In2Se3 나노와이어의 합성 및 이를 이용한 단일 나노와이어 소자의 특성 분석

Abstract

Synthesis of In2Se3 nanowires using the vapor-liquid-solid (VLS) mechanism and fabrication of the single In2Se3 nanowire devices for phase change random access memory applications have been demonstrated. In the VLS mechanism, nanoscale gold particles forming Au-In-Se alloy above the eutectic temperature were used as catalyst. To decide appropriate synthesis conditions, the effects of different experiment conditions such as growth temperature, duration of reaction and reactor pressure have been investigated. The structure and composition of as-grown In2Se3 nanowires were analyzed using the scanning electron microscopy (SEM) and transmission electron microscopy (TEM). It turns out that as-grown In2Se3 nanowires have a length of 5 to 30 μm and a diameter of 50 to 500 nm thick with Au nanoparticle at the tip. To fabricate single In2Se3 nanowire devices, the synthesized In2Se3 nanowires removed from the substrate by physical scratch and sonicated in IPA solution for 30 ~ 60 seconds. Then this solution was dropped onto a Si/SiO2 substrate with a pre-patterned pad array prepared using optical lithography and lift-off process. For interconnection between nanowires and probing pads, Pt was deposited using focused-ion beam (FIB) technique. By applying electrical pulse, the phase of fabricated devices has changed from crystalline to amorphous. The required reset voltage for c-α transition is 8V with a pulse width of 50 ns, and the required set voltage for α-c transition is 5.5V with a pulse width of 100 μs.
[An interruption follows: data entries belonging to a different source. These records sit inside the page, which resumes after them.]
3C-CSi [No. 216], substitutional rhenium on the carbon site / DD-RSH-CAM / distance from the Re atom to its nearest neighbour, Si (charge 0) 2.19 Å / displacement of the Re atom from the lattice site (charge 0) 1.03 Å
beta-Ga2O3 [No. 12], substitutional lithium on the gallium site complexed with substitutional lithium on the gallium site, in its lowest form at each charge / DD-r²SCAN (remark: not checked against measurements) / relaxation volume (charge 0) 7.1 Å³ / slope of the formation energy with tensile biaxial strain in the (001) plane (charge 0) -289 meV/% / slope of the formation energy with tensile strain under uniaxial stress along [100] (charge 0) -212 meV/%
amorphous In-Ga-Zn oxide (In:Ga:Zn = 3:1:2), In atom (bonded to 6 O at 2.10 to 2.25 Å), defect-free, quenched sample 1 / HSE06 on r²SCAN geometries (remark: such values missed their lab check, which had only other elements; a learned potential made the glass; the sign means little, as η is near 1) / quadrupole coupling C_Q of ¹¹⁵In 155 MHz
clean (110) facet of Mo, reaction [C4H9S]* + HfCl4 → Cl* + [C4H9S]HfCl3* at a full inhibitor layer of butanethiol (bound by BuSH → C4H9S* + ½ H2; 5.9 per nm²), less one molecule per cell,, 1.54 nm² cell / optB88-vdW//r²SCAN+rVV10 (remark: not checked against measurements) / reaction energy (from the separated reactants to the adsorbed products) -0.93 eV
SiHMe3 adsorbed on bare amorphous InGaZnO4, coverage 0.86 per nm², intact / ωB97M-V//r²SCAN+rVV10 (remark: not checked against measurements; one small patch, and a learned potential made the glass; at best metastable, as a reacted form is lower in r2SCAN+rVV10) / adsorption energy (negative if bound) -1.06 eV
gas-phase dissociative ionization e⁻ + SnMe2F2 → SnMeF2 + CH3⁺ + 2 e⁻ / CCSD(T)//ωB97X-D3(BJ) (remark: not checked against measurements) / thermochemical threshold energy at 0 K 12.80 eV
amorphous SiO2 surface model (OH coverage = 4.1 nm⁻²), gain peak (mostly the O-H stretch of OH bonded to Si) in the infrared difference spectrum (after less before, reacting groups only, field normal to the surface, 20 cm-1 line width) of the step O-H* + SiH3(NiPr2) → O-SiH3* + HNiPr2, 1.5 nm² cell / r²SCAN+rVV10 (remark: not checked against measurements; one small patch, and a learned potential made the glass; the product may have lower forms) / infrared intensity gained (per cell, as that of one line of the same height) 5.0 km/mol
one adsorbed In atom on the bare (10-10) surface of AlN, unreacted with the surface / HSE06+D3(BJ)//r²SCAN+rVV10 (remark: the same calculation in r2SCAN+rVV10 missed its lab check; the program warned about an electronic state) / binding energy against the free atom (positive if bound) 2.23 eV
gas-phase reaction TaCl5(NH2Me) → TaCl5 + MeNH2 / PBE0-D3(BJ) / Ta-N distance to the leaving ligand in the reactant 2.328 Å / total Wiberg-Mayer bond order to the leaving ligand 0.38 / relaxed force constant of the bond that breaks 115 N/m / Bader charge on the leaving ligand in the reactant 0.13 e / electronic dissociation energy to unrelaxed fragments 174 kJ/mol
the reaction SiClF* → SiCl* + F* on Si-terminated Mo3Si(110) / r²SCAN+rVV10//rev-vdW-DF2 (remark: the same calculation in rev-vdW-DF2 missed its lab check) / activation barrier from the adsorbed reactant 0.72 eV
isolated neutral O–Pd atom pair, lowest electronic state found, the interaction energy over the bare nuclei's repulsion / scalar-relativistic r²SCAN (remark: not checked against measurements) / screening function (0.2 Å apart) 0.264 / screening function (0.25 Å apart) 0.205 / screening function (0.3 Å apart) 0.160 / screening function (0.35 Å apart) 0.128 / screening function (0.4 Å apart) 0.104 / screening function (0.45 Å apart) 0.0853
SrTiO3 crystallized in a perovskite lattice, (001) film at +3% biaxial strain, space group Ima2, pseudocubic axes a ≤ b, single domain at 0 K and fixed strain / LDA (remark: the same calculation in r2SCAN+rVV10 missed its lab check; the cell is polar, so this may be a frozen ferroelectric's response; omits the quantum motion that keeps real SrTiO3 non-polar) / lowest principal static permittivity 34.9 / middle principal static permittivity 61.7 / highest principal static permittivity 69.0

The resistivity switching ratio (RSR) of 10^3 has been achieved. Low-frequency noise characteristic was also investigated in order to evaluate the material quality. The normalized current noise spectral density of amorphous phase is nearly 3 orders higher than that of crystalline phase. This difference implies that more crystal defects are existed in amorphous phase compared with crystalline state. The Hooge parameter is calculated as low as 10^-4 for crystalline phase, indicating high crystal quality of the as-grown In2Se3 nanowires.